As the area of Seacombe began to be developed in the mid-late 19th Century from its origins as an agricultural hamlet, St. Paul's Church was one of the first buildings to be constructed, and it acted as a focal point around which the town grew and developed. The church was built to serve both the local agricultural community and wealthy parishioners who made their living in Liverpool, but who lived in large houses in the Seacombe area. The church was sited on a raised plateau above the River Mersey in order to dominate the view from the ferry buildings below, and the view from Liverpool itself across the river.

A parish school was constructed nearby to the church in the c.1860s, which ceased use in 1933. During the 1920s-mid 20th Century the area of Seacombe suffered from great deprivation and poverty, as the original wealthy inhabitants and families moved away. As a result the church suffered from years of neglect due to a lack of funding. This eventually led to the removal of the top 20ft of the spire in the mid 1920s, as the fabric had become unsafe. The modern late 20th Century replacement crown was made at the Cammell Lairds shipyard in Birkenhead.



Seacombe Presbyterian Church was located at the south corner of Belle Vue Road and was opened in 1865 and was demolished prior to 1960. The site is now a supermarket.

The chapel was built by the United Methodist Free Church c.1884 in St. Paul's Road. The chapel closed in 1935 and was sold in 1939.

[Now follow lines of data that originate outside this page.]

O on Ag(111) exposed to 3 L O₂ at 350 K | PET-MAD (a learned potential) | ΔE_ads for the last O atoms to adsorb -1.42 eV | mean adsorption energy of oxygen -1.46 eV
O on Re(0001) exposed to 14 L O₂ at 400 K | the mean of r2SCAN and BEEF-vdW (remark: a saddle wasn't confirmed) | ΔE_ads for the last O atoms to adsorb -3.14 eV | mean adsorption energy of oxygen -3.44 eV
O on Pt(111) exposed to 30 L O₂ at 700 K | the mean of r2SCAN and BEEF-vdW (remark: a saddle wasn't confirmed) | ΔE_ads for the last O atoms to adsorb -1.08 eV | mean adsorption energy of oxygen -1.08 eV
O on Zr(0001) exposed to 10 L O₂ at 450 K | PET-MAD (a learned potential) | ΔE_ads for the last O atoms to adsorb -6.46 eV | mean adsorption energy of oxygen -6.86 eV
O on Au(111) exposed to 3 L O₂ at 350 K | PET-MAD (a learned potential) | ΔE_ads for the last O atoms to adsorb -0.804 eV | mean adsorption energy of oxygen -0.861 eV
oxygen on a monolayer of Pd on Au(111), after 30 L of O2 at 400 K | BEEF-vdW (VASP) | ΔE_ads for the last O atoms to adsorb -1.19 eV | mean adsorption energy of oxygen -1.16 eV
O* on Pt_ML/Ir(111) after O₂ exposure (100 L, T = 300 K) | PET-MAD (a learned potential) | ΔE_ads for the last O atoms to adsorb -1.02 eV | mean adsorption energy of oxygen -1.35 eV
O on Ru(0001) exposed to 10 L O₂ at 300 K | BEEF-vdW (VASP) | ΔE_ads for the last O atoms to adsorb -1.79 eV | mean adsorption energy of oxygen -2.24 eV
oxygen on Nb(110), after 100 L of O2 at 300 K | PET-MAD (a learned potential) | ΔE_ads for the last O atoms to adsorb -4.93 eV | mean adsorption energy of oxygen -5.51 eV
O on Pd(111) exposed to 30 L O₂ at 200 K | the mean of r2SCAN and BEEF-vdW | ΔE_ads for the last O atoms to adsorb -1.39 eV | mean adsorption energy of oxygen -1.38 eV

The Seacombe Bethel Methodist Church was situated on Wheatland Lane, corner of Woodview Avenue and was founded in 1892 by the 'Seamen And Boatmen Friends Society'. The aim of the society was to promote the social moral and religious welfare of the seamen, especially flatmen, fishermen and canalmen. The society was established in 1846 and had its premises at the Flatmen's Bethel, Mann Island, Liverpool. Thomas Stevenson was the first incumbent of the Mission and by 1900 was replaced by Rev. S. Ventham. By the 1950's the Mission was demolished.